• DESCRIPTION OF THE TASK
Answer these from the passage on copyright in Chinese trademark oppositions:
(a) In what year did Mr Su apply to register his mark, and in which class?
(b) Which court affirmed the lower court's decision in 2011?
(c) Under China's Copyright Law, what category may a stylised trademark be placed in?

** Opening PASSAGE block **

In trademark opposition proceedings, prior rights may be cited against the opposed trademark. Article 31 of the Trademark Law provides that:

"[a]n application for registration of a trademark shall not be of such a nature as to infringe the existing earlier right of another person. An application shall not be made with intent to register a trademark which is used by another person and enjoys [a] certain reputation."

Copyright is one of the prior rights that may be cited in trademark oppositions. The Chinese courts have recently confirmed that copyright can be invoked in respect of a stylised trademark logo.


In 2002 Mr Su applied to the China Trademark Office to register the mark below in Class 11:

The mark incorporated the Chinese transliteration of the word 'summit'. It was identical to the trademark registered by the opponent, Guangdong Xin Ming Zhu Ceramics Group Co Ltd, which had registered it in 2001 for goods in Class 10. In the trademark opposition proceedings, and in the review by the Trademark Review and Adjudication Board that followed, the opponent argued that the application constituted infringement of its well-known trademark and of its copyright in the logo; however, this argument was rejected on both occasions.

Court decisions

In 2010 the opponent appealed to the Beijing Number 1 Intermediate Court. The court found that Xin Ming Zhu had provided the board with a trademark registration certificate, an affidavit from the logo designer and drawings of the logo bearing its corporate seal. In the absence of evidence to the contrary, this was sufficient to prove that before the application for the disputed trademark, the opponent had asserted copyright in its trademark and had published it by means of registration. The relevant public therefore had access to the trademark logo. The disputed mark was identical to the opponent's trademark and thus infringed the opponent's prior copyright. The court found that the board had failed to examine the drawings provided by the opponent, and held that the board's decision should be reversed.

In 2011 the Beijing Higher Court affirmed the lower court's decision and the board rejected Su's trademark application.(1)


In trademark opposition proceedings in China, it is difficult to seek recognition of well-known trademark status or to prove that the opponent's trademark, although not registered in China, has obtained sufficient reputation through use. However, in many cases the disputed trademark is a slavish copy of the opponent's stylised trademark. If the opponent can provide evidence that it holds copyright in the stylised trademark, the authorities may uphold the opposition under Article 31 of the Trademark Law.

In practice, the standard of creativity required for a work under Chinese copyright law is fairly low, so a stylised trademark may well be regarded as eligible for copyright (ie, categorised as a 'work of fine art' under China's Copyright Law). Citing copyright in a trademark opposition can be either a last resort or a supplementary argument.

** Closing PASSAGE block **
** Opening DATA EXTRACT block **

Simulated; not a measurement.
{"series": "6 layers of MoSe₂", "what_changes": "the stacking", "about": "These values are gathered from the members' own records, and the series may have further members that aren't given here. A pair of members is compared in the methods that have both. The methods disagree on it if two put it in opposite orders, each by more than any stated margin, and it's otherwise too close to tell if one is within that margin. Signs are counted likewise. A percentage is null where the mean size is within the margin. Agreement between methods doesn't show that they're right.", "quantities": [{"quantity": "the potential's step, in mV", "methods_and_checks": ["Plane-wave PAW DFT in VASP, for free-standing layers with static nuclei, each in its method's own structure. Any values in HSE06 or the RPA are instead single points on the r²SCAN+rVV10 structures. Each layer's type of structure is assumed, and it may never have been made in that form. A stacking's letters are its planes' sites from the bottom, with capitals for the anions and a space between layers. A step is the electrostatic potential in the vacuum above less that below. r²SCAN+rVV10's steps are 10% off measured ones in bilayers and 20% in thicker stacks, for BN and dichalcogenides. It puts MoS₂'s above those of WS₂, MoSe₂ and WSe₂, where the one study of all four puts it lowest. Binding energies and gaps weren't checked against measurements."], "members": [{"member": "AbA BcB AbA BcB AbA BcB", "r²SCAN+rVV10": -48.9, "rev-vdW-DF2": -55.0, "optB86b-vdW": -52.5, "LDA": -71.1, "HSE06-D3(BJ)": -47.2}, {"member": "AbA BcB CaC AbA BcB CaC", "r²SCAN+rVV10": -249.6, "rev-vdW-DF2": -274.1, "optB86b-vdW": -261.8, "LDA": -346.9, "HSE06-D3(BJ)": -241.3}], "agreement": {"margin": 2.0, "all methods": {"on_each_member's_sign": {"agree": 2, "disagree": 0}, "on_each_pair's_order": {"agree": 1, "disagree": 0}}, "rev-vdW-DF2 against r²SCAN+rVV10": {"on_each_member's_sign": {"agree": 2, "disagree": 0}, "on_each_pair's_order": {"agree": 1, "disagree": 0}, "mean_difference": -15.3, "mean_absolute_difference_as_percent_of_the_mean_size": 10.3, "mean_absolute_difference_in_changes_between_members_as_percent_of_their_mean_size": 9.2}, "optB86b-vdW against r²SCAN+rVV10": {"on_each_member's_sign": {"agree": 2, "disagree": 0}, "on_each_pair's_order": {"agree": 1, "disagree": 0}, "mean_difference": -7.9, "mean_absolute_difference_as_percent_of_the_mean_size": 5.3, "mean_absolute_difference_in_changes_between_members_as_percent_of_their_mean_size": 4.3}, "LDA against r²SCAN+rVV10": {"on_each_member's_sign": {"agree": 2, "disagree": 0}, "on_each_pair's_order": {"agree": 1, "disagree": 0}, "mean_difference": -59.7, "mean_absolute_difference_as_percent_of_the_mean_size": 40.0, "mean_absolute_difference_in_changes_between_members_as_percent_of_their_mean_size": 37.4}, "HSE06-D3(BJ) against r²SCAN+rVV10": {"on_each_member's_sign": {"agree": 2, "disagree": 0}, "on_each_pair's_order": {"agree": 1, "disagree": 0}, "mean_difference": 5.0, "mean_absolute_difference_as_percent_of_the_mean_size": 3.4, "mean_absolute_difference_in_changes_between_members_as_percent_of_their_mean_size": 3.3}}}, {"quantity": "the binding energy per interface, in meV/Å²", "methods_and_checks": ["Plane-wave PAW DFT in VASP, for free-standing layers with static nuclei, each in its method's own structure. Any values in HSE06 or the RPA are instead single points on the r²SCAN+rVV10 structures. Each layer's type of structure is assumed, and it may never have been made in that form. A stacking's letters are its planes' sites from the bottom, with capitals for the anions and a space between layers. A step is the electrostatic potential in the vacuum above less that below. r²SCAN+rVV10's steps are 10% off measured ones in bilayers and 20% in thicker stacks, for BN and dichalcogenides. It puts MoS₂'s above those of WS₂, MoSe₂ and WSe₂, where the one study of all four puts it lowest. Binding energies and gaps weren't checked against measurements."], "members": [{"member": "AbA BcB AbA BcB AbA BcB", "r²SCAN+rVV10": 21.77, "rev-vdW-DF2": 22.6, "optB86b-vdW": 24.97, "LDA": 12.82}, {"member": "AbA BcB CaC AbA BcB CaC", "r²SCAN+rVV10": 21.77, "rev-vdW-DF2": 22.61, "optB86b-vdW": 24.98, "LDA": 12.84}], "agreement": {"margin": 0.03, "all methods": {"on_each_member's_sign": {"agree": 2, "disagree": 0}, "on_each_pair's_order": {"agree": 0, "disagree": 0, "too_close_to_tell": 1}}, "rev-vdW-DF2 against r²SCAN+rVV10": {"on_each_member's_sign": {"agree": 2, "disagree": 0}, "on_each_pair's_order": {"agree": 0, "disagree": 0, "too_close_to_tell": 1}, "mean_difference": 0.835, "mean_absolute_difference_as_percent_of_the_mean_size": 3.8, "mean_absolute_difference_in_changes_between_members_as_percent_of_their_mean_size": null}, "optB86b-vdW against r²SCAN+rVV10": {"on_each_member's_sign": {"agree": 2, "disagree": 0}, "on_each_pair's_order": {"agree": 0, "disagree": 0, "too_close_to_tell": 1}, "mean_difference": 3.21, "mean_absolute_difference_as_percent_of_the_mean_size": 14.7, "mean_absolute_difference_in_changes_between_members_as_percent_of_their_mean_size": null}, "LDA against r²SCAN+rVV10": {"on_each_member's_sign": {"agree": 2, "disagree": 0}, "on_each_pair's_order": {"agree": 0, "disagree": 0, "too_close_to_tell": 1}, "mean_difference": -8.94, "mean_absolute_difference_as_percent_of_the_mean_size": 41.1, "mean_absolute_difference_in_changes_between_members_as_percent_of_their_mean_size": null}}}, {"quantity": "the gap, in eV", "methods_and_checks": ["Plane-wave PAW DFT in VASP, for free-standing layers with static nuclei, each in its method's own structure. Any values in HSE06 or the RPA are instead single points on the r²SCAN+rVV10 structures. Each layer's type of structure is assumed, and it may never have been made in that form. A stacking's letters are its planes' sites from the bottom, with capitals for the anions and a space between layers. A step is the electrostatic potential in the vacuum above less that below. r²SCAN+rVV10's steps are 10% off measured ones in bilayers and 20% in thicker stacks, for BN and dichalcogenides. It puts MoS₂'s above those of WS₂, MoSe₂ and WSe₂, where the one study of all four puts it lowest. Binding energies and gaps weren't checked against measurements."], "members": [{"member": "AbA BcB AbA BcB AbA BcB", "r²SCAN+rVV10": 1.072, "rev-vdW-DF2": 0.889, "rev-vdW-DF2 with spin–orbit coupling": 0.867, "optB86b-vdW": 0.915, "LDA": 0.8, "HSE06": 1.486}, {"member": "AbA BcB CaC AbA BcB CaC", "r²SCAN+rVV10": 1.003, "rev-vdW-DF2": 0.808, "rev-vdW-DF2 with spin–orbit coupling": 0.785, "optB86b-vdW": 0.839, "LDA": 0.681, "HSE06": 1.423}], "agreement": {"margin": 0.01, "all methods": {"on_each_member's_sign": {"agree": 2, "disagree": 0}, "on_each_pair's_order": {"agree": 1, "disagree": 0}}, "rev-vdW-DF2 against r²SCAN+rVV10": {"on_each_member's_sign": {"agree": 2, "disagree": 0}, "on_each_pair's_order": {"agree": 1, "disagree": 0}, "mean_difference": -0.189, "mean_absolute_difference_as_percent_of_the_mean_size": 18.2, "mean_absolute_difference_in_changes_between_members_as_percent_of_their_mean_size": 17.4}, "rev-vdW-DF2 with spin–orbit coupling against r²SCAN+rVV10": {"on_each_member's_sign": {"agree": 2, "disagree": 0}, "on_each_pair's_order": {"agree": 1, "disagree": 0}, "mean_difference": -0.211, "mean_absolute_difference_as_percent_of_the_mean_size": 20.4, "mean_absolute_difference_in_changes_between_members_as_percent_of_their_mean_size": 18.8}, "optB86b-vdW against r²SCAN+rVV10": {"on_each_member's_sign": {"agree": 2, "disagree": 0}, "on_each_pair's_order": {"agree": 1, "disagree": 0}, "mean_difference": -0.16, "mean_absolute_difference_as_percent_of_the_mean_size": 15.5, "mean_absolute_difference_in_changes_between_members_as_percent_of_their_mean_size": 10.1}, "LDA against r²SCAN+rVV10": {"on_each_member's_sign": {"agree": 2, "disagree": 0}, "on_each_pair's_order": {"agree": 1, "disagree": 0}, "mean_difference": -0.297, "mean_absolute_difference_as_percent_of_the_mean_size": 28.6, "mean_absolute_difference_in_changes_between_members_as_percent_of_their_mean_size": 72.5}, "HSE06 against r²SCAN+rVV10": {"on_each_member's_sign": {"agree": 2, "disagree": 0}, "on_each_pair's_order": {"agree": 1, "disagree": 0}, "mean_difference": 0.417, "mean_absolute_difference_as_percent_of_the_mean_size": 40.2, "mean_absolute_difference_in_changes_between_members_as_percent_of_their_mean_size": 8.7}}}]}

** Closing DATA EXTRACT block **

• RESULT FOR THIS TASK
(a) 2002, in Class 11.
(b) The Beijing Higher Court.
(c) A 'work of fine art'.